■ **TRY IT**:
Look at the version in the translations on the soul and reason that begins "Every soul of man has naturally something soft" and explain, in one to three sentences, what keeps men from being "the greatest of monsters" despite that softness.

■ **EXERCISE TEXT**:
*** Block opens ***

There is in the Souls of all men, in a manner, naturally somewhat lasche, mean, low-spirited, in a sort emasculate and feeble; were there nothing else, man would be the most deformed thing in the World; but Reason the Lady and Empress of all things, is at hand to help; which bearing up on her own strength, and advancing farther, becometh, at length, accomplish'd Vertue
[tr. Wase (1643)]

Every soul of man has naturally something soft, low, enervated in a manner, and languid. Were there nothing besides this, men would be the greatest of monsters; but there is present to every man reason, which presides and gives law to all, which by improving itself, and making continual advances, becomes perfect virtue.
[tr. Main (1824)]

There is, in the minds of nearly all men, by nature, something soft, abject, low, enervated somehow, and languid, doting. If this were all, nothing were more disgusting than man. But there is also the mistress and queen of all things, reason, who, supported by herself, and after long progress, becomes perfect virtue.
[tr. Otis (1839)]

There is naturally in the soul of almost every man something soft, low, earthy, in a certain degree nerveless and feeble. But reason is at hand, mistress and queen of all, which by its own force striving and advancing upward, becomes perfect virtue.
[tr. Peabody (1886)]

There is in practically everybody's souls by nature something soft, lowly, abject, nerveless so to speak, and feeble. If there were nothing else, a human being would be the ugliest thing that exists. But at hand is the mistress and queen of all, Reason, which through its own strivings advances forward and becomes perfected virtue.
[tr. Douglas (1990)]

Nature has seen to it that there is in the souls of virtually all people an element of softness, of lowliness, of the abject, of, as it were, what is nerveless and feeble. If he possessed nothing beyond this, man would be the most hideous of all creatures; but at his side stands reason, the mistress and queen of all, who through striving by her own strength and forging onward becomes perfected virtue.

*** Block closes ***

■ **GIVEN INFORMATION**:

*** Block opens ***

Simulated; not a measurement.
{"material": "amorphous Mg₀.₆Ti₀.₄O₁.₄ on GaAs", "family": "amorphous insulators on silicon, germanium and other cubic channels", "design": {"channel": "GaAs", "host": "Mg", "guest": "Ti", "share": 0.4, "nitrogen": 0}, "what": "one periodic stack of amorphous Mg₀.₆Ti₀.₄O₁.₄ and GaAs(001), with two interfaces", "formula": "Ga48Mg36Ti24As40O96", "method": "A stack is periodic, with two abrupt interfaces on GaAs(001), and has no native oxide, interlayer, hydrogen or fixed charge. Both of the channel's faces end in Ga. The insulator has just enough extra anions to take the electrons of the faces' cut bonds. The insulator was melted and quenched between the faces by the learned potential PET-MAD, with every mass set to 25 u, under restraints that keep the channel whole, its back bonds free of anions, the anions apart and the film unpolarised. Then r²SCAN relaxed it for up to about eight steps at one k-point, with the channel's inner planes held, and lined up the two sides by the potentials at their atoms. The insulator's edges are medians over 6 cells of the glass alone, which PET-MAD quenched and r²SCAN relaxed. They are from PBE0 with 1/ε∞ of exact exchange, in one snapshot of PET-MAD's zero-point and 300 K vibrations. The channel's edges are HSE06's at r²SCAN's lattice, with the valence edge raised as spin–orbit coupling raises r²SCAN's. The code is our DFT code, but for the channel's lattice and spin–orbit shift and the glass's ε∞, which are VASP's.", "check_against_measurements": {"summary": "This method failed its check, against internal photoemission from one group on 12 channels and photoemission from seven groups on silicon. Between channels, a change in the insulator's conduction edge over the channel's valence edge was 0.68 eV off (root mean square), where 0.5 was allowed and predicting no change gives 0.70. A change of insulator was 0.69 eV off for electrons, against 0.64, and 0.87 for holes, against 0.92. Without silica, both were about twice as far off as predicting no change. Against internal photoemission, the conduction edges of insulators other than silica lay 0.5 eV too low on silicon, on average, and 0.5 eV too high on germanium. Barriers for holes were 0.7 eV too high on average, and Al₂O₃'s and HfO₂'s on silicon 0.9 to 2.3 eV too high. Nine of the alloy channels weren't compared, SiGe among them. The channel's gap, which the barrier for electrons subtracts, is unchecked, as are the density, the permittivity and the bonds.", "properties": {}}, "caveats": ["The potential feels no long-range field, and it sets where the ions near the interface end up, and so the interface's dipole. Melting eight pairs again in r²SCAN moved their mean barriers by up to 0.7 eV, and the standard errors leave that out.", "A stack has a gap if r²SCAN gives it over 0.3 eV at its one k-point. The others are averaged in, and the mean is unsound if they are the majority.", "By our own rule, a cell is partly crystallised if its cations' strongest Bragg peak is over half a perfect crystal's. Glassy ones have 0.15 to 0.4 of it, and some lie between.", "The hybrid's gaps of these glasses can miss those of real films by about 2 eV either way. Silica's is 9.9 eV against a measured 8.9 (Afanas'ev and Stesmans, 2000)."], "this_stack": {"electron_barrier_ev": 1.805, "hole_barrier_ev": 2.811, "r2scan_gap_at_one_k_point_ev": 1.741}, "mean_of_all_stacks": {"electron_barrier_ev": 1.76, "hole_barrier_ev": 2.858, "percent_with_a_gap": 100.0}, "partly_crystallised": false, "strongest_bragg_peak_of_the_cations": 0.17, "mean_atom_of_the_channel_faces": {"bonds_to_insulator_anions": 2.0, "bonds_to_insulator_cations": 0.312, "bonds_along_the_face": 0.0, "share_with_under_four_bonds": 0.0}, "largest_force_left_ev_angstrom": 0.309, "quench_ps": 15.0, "structure_from_learned_potential": {"lattice_angstrom": [[11.336, 0.0, 0.0], [0.0, 11.336, 0.0], [0.0, 0.0, 31.616]], "sites_fractional": [["Ga", 0.9886, 0.0097, 0.4521], ["Ga", 0.278, 0.2927, 0.4539], ["Ga", 0.0238, 0.5181, 0.4435], ["Ga", 0.2223, 0.743, 0.4433], ["Ga", 0.5289, 0.0081, 0.4492], ["Ga", 0.7111, 0.2246, 0.456], ["Ga", 0.4862, 0.5057, 0.4467], ["Ga", 0.7894, 0.7809, 0.4495], ["As", 0.1358, 0.3766, 0.4024], ["As", 0.375, 0.1271, 0.4102], ["As", 0.1218, 0.8936, 0.4036], ["As", 0.3731, 0.6367, 0.4021], ["As", 0.6256, 0.3786, 0.4079], ["As", 0.8657, 0.1337, 0.4065], ["As", 0.64, 0.8784, 0.403], ["As", 0.8765, 0.6276, 0.4043], ["Ga", 0.0001, 0.2514, 0.3602], ["Ga", 0.2555, 0.007, 0.3599], ["Ga", 0.0017, 0.7551, 0.3595], ["Ga", 0.254, 0.5041, 0.3572], ["Ga", 0.5001, 0.2507, 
0.0152, 0.9642], ["O", 0.1643, 0.8262, 0.965], ["Hf", 0.0614, 0.7059, 0.931], ["La", 0.2281, 0.8938, 0.7076], ["N", 0.9856, 0.4959, 0.634], ["O", 0.1418, 0.3026, 0.9663], ["O", 0.871, 0.8136, 0.786]]}, "structure_after_r2scan": {"lattice_angstrom": [[9.228, 5.328, 0.0], [-9.228, 5.328, 0.0], [0.0, 0.0, 46.166]], "sites_fractional": [["Si", 0.995, 0.4975, 0.5957], ["Si", 0.1697, 0.8334, 0.5935], ["Si", 0.0048, 0.998, 0.5917], ["Si", 0.1705, 0.3299, 0.5944], ["Si", 0.3319, 0.6646, 0.5952], ["Si", 0.3313, 0.1614, 0.5925], ["Si", 0.5035, 0.5048, 0.5941], ["Si", 0.6723, 0.8332, 0.5964], ["Si", 0.506, 0.0062, 0.5951], ["Si", 0.6603, 0.3355, 0.5924], ["Si", 0.8328, 0.6653, 0.5919], ["Si", 0.8387, 0.1652, 0.5942], ["C", 0.1655, 0.6639, 0.5812], ["C", 0.3366, 0.9978, 0.58], ["C", 0.1679, 0.1659, 0.5789], ["C", 0.3347, 0.5006, 0.581], ["C", 0.5021, 0.834, 0.5826], ["C", 0.4953, 0.334, 0.5794], ["C", 0.6683, 0.6681, 0.5799], ["C", 0.8353, 0.9985, 0.5804], ["C", 0.6714, 0.1702, 0.5808], ["C", 0.8319, 0.4985, 0.5797], ["C", 0.0021, 0.8303, 0.5792], ["C", 0.0033, 0.3341, 0.5815], ["Si", 0.1662, 0.6657, 0.5397], ["Si", 0.334, 0.9991, 0.5392], ["Si", 0.167, 0.1671, 0.5387], ["Si", 0.3335, 0.5, 0.5396], ["Si", 0.5004, 0.8334, 0.5403], ["Si", 0.4987, 0.3338, 0.5389], ["Si", 0.6666, 0.6671, 0.5391], ["Si", 0.833, 0.9994, 0.5394], ["Si", 0.6677, 0.1672, 0.5395], ["Si", 0.8334, 0.4996, 0.539], ["Si", 0.0005, 0.8325, 0.5387], ["Si", 0.0007, 0.3338, 0.5398], ["C", 0.1667, 0.5, 0.5255], ["C", 0.3333, 0.8333, 0.5255], ["C", 0.1667, 1.0, 0.5255], ["C", 0.3333, 0.3333, 0.5255], ["C", 0.5, 0.6667, 0.5255], ["C", 0.5, 0.1667, 0.5255], ["C", 0.6667, 0.5, 0.5255], ["C", 0.8333, 0.8333, 0.5255], ["C", 0.6667, 1.0, 0.5255], ["C", 0.8333, 0.3333, 0.5255], ["C", 0.0, 0.6667, 0.5255], ["C", 0.0, 0.1667, 0.5255], ["Si", 0.1667, 0.5, 0.4845], ["Si", 0.3333, 0.8333, 0.4845], ["Si", 0.1667, 1.0, 0.4845], ["Si", 0.3333, 0.3333, 0.4845], ["Si", 0.5, 0.6667, 0.4845], ["Si", 0.5, 0.1667, 0.4845], ["Si", 0.6667, 0.5, 0.4845], ["Si", 0.8333, 0.8333, 0.4845], ["Si", 0.6667, 1.0, 0.4845], ["Si", 0.8333, 0.3333, 0.4845], ["Si", 0.0, 0.6667, 0.4845], ["Si", 0.0, 0.1667, 0.4845], ["C", 0.1667, 0.6667, 0.4709], ["C", 0.3333, 0.0, 0.4709], ["C", 0.1667, 0.1667, 0.4709], ["C", 0.3333, 0.5, 0.4709], ["C", 0.5, 0.8333, 0.4709], ["C", 0.5, 0.3333, 0.4709], ["C", 0.6667, 0.6667, 0.4709], ["C", 0.8333, 0.0, 0.4709], ["C", 0.6667, 0.1667, 0.4709], ["C", 0.8333, 0.5, 0.4709], ["C", 0.0, 0.8333, 0.4709], ["C", 0.0, 0.3333, 0.4709], ["Si", 0.1667, 0.6667, 0.43], ["Si", 0.3333, 0.0, 0.43], ["Si", 0.1667, 0.1667, 0.43], ["Si", 0.3333, 0.5, 0.43], ["Si", 0.5, 0.8333, 0.43], ["Si", 0.5, 0.3333, 0.43], ["Si", 0.6667, 0.6667, 0.43], ["Si", 0.8333, 0.0, 0.43], ["Si", 0.6667, 0.1667, 0.43], ["Si", 0.8333, 0.5, 0.43], ["Si", 0.0, 0.8333, 0.43], ["Si", 0.0, 0.3333, 0.43], ["C", 1.0, 0.5, 0.4165], ["C", 0.1667, 0.8333, 0.4165], ["C", 0.0, 0.0, 0.4165], ["C", 0.1667, 0.3333, 0.4165], ["C", 0.3333, 0.6667, 0.4165], ["C", 0.3333, 0.1667, 0.4165], ["C", 0.5, 0.5, 0.4165], ["C", 0.6667, 0.8333, 0.4165], ["C", 0.5, 1.0, 0.4165], ["C", 0.6667, 0.3333, 0.4165], ["C", 0.8333, 0.6667, 0.4165], ["C", 0.8333, 0.1667, 0.4165], ["Si", 1.0, 0.5, 0.3754], ["Si", 0.1667, 0.8333, 0.3754], ["Si", 0.0, 0.0, 0.3754], ["Si", 0.1667, 0.3333, 0.3754], ["Si", 0.3333, 0.6667, 0.3754], ["Si", 0.3333, 0.1667, 0.3754], ["Si", 0.5, 0.5, 0.3754], ["Si", 0.6667, 0.8333, 0.3754], ["Si", 0.5, 1.0, 0.3754], ["Si", 0.6667, 0.3333, 0.3754], ["Si", 0.8333, 0.6667, 0.3754], ["Si", 0.8333, 0.1667, 0.3754], ["C", 0.1667, 0.6667, 0.3618], ["C", 0.3333, 0.0, 0.3618], ["C", 0.1667, 0.1667, 0.3618], ["C", 0.3333, 0.5, 0.3618], ["C", 0.5, 0.8333, 0.3618], ["C", 0.5, 0.3333, 0.3618], ["C", 0.6667, 0.6667, 0.3618], ["C", 0.8333, 0.0, 0.3618], ["C", 0.6667, 0.1667, 0.3618], ["C", 0.8333, 0.5, 0.3618], ["C", 0.0, 0.8333, 0.3618], ["C", 0.0, 0.3333, 0.3618], ["H", 0.1667, 0.6667, 0.3386], ["H", 0.3333, 0.0, 0.3386], ["H", 0.1667, 0.1667, 0.3386], ["H", 0.3333, 0.5, 0.3386], ["H", 0.5, 0.8333, 0.3386], ["H", 0.5, 0.3333, 0.3386], ["H", 0.6667, 0.6667, 0.3386], ["H", 0.8333, 0.0, 0.3386], ["H", 0.6667, 0.1667, 0.3386], ["H", 0.8333, 0.5, 0.3386], ["H", 0.0, 0.8333, 0.3386], ["H", 0.0, 0.3333, 0.3386], ["Si", 0.9991, 0.5019, 0.9984], ["Si", 0.1685, 0.8326, 0.9996], ["Si", 0.0003, 0.999, 0.0095], ["Si", 0.16, 0.3283, 0.9999], ["Si", 0.3349, 0.6689, 0.9977], ["Si", 0.3269, 0.1612, 0.0005], ["Si", 0.4979, 0.4963, 0.9982], ["Si", 0.665, 0.8319, 0.9984], ["Si", 0.4972, 0.0052, 0.0002], ["Si", 0.665, 0.3345,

*** Block closes ***

■ **RESPONSE**:
Men would be the greatest of monsters if there were nothing in them besides what is soft, low, enervated and languid. However, reason is also present to every man; it presides and gives law to all, and by improving itself and making continual advances it becomes perfect virtue.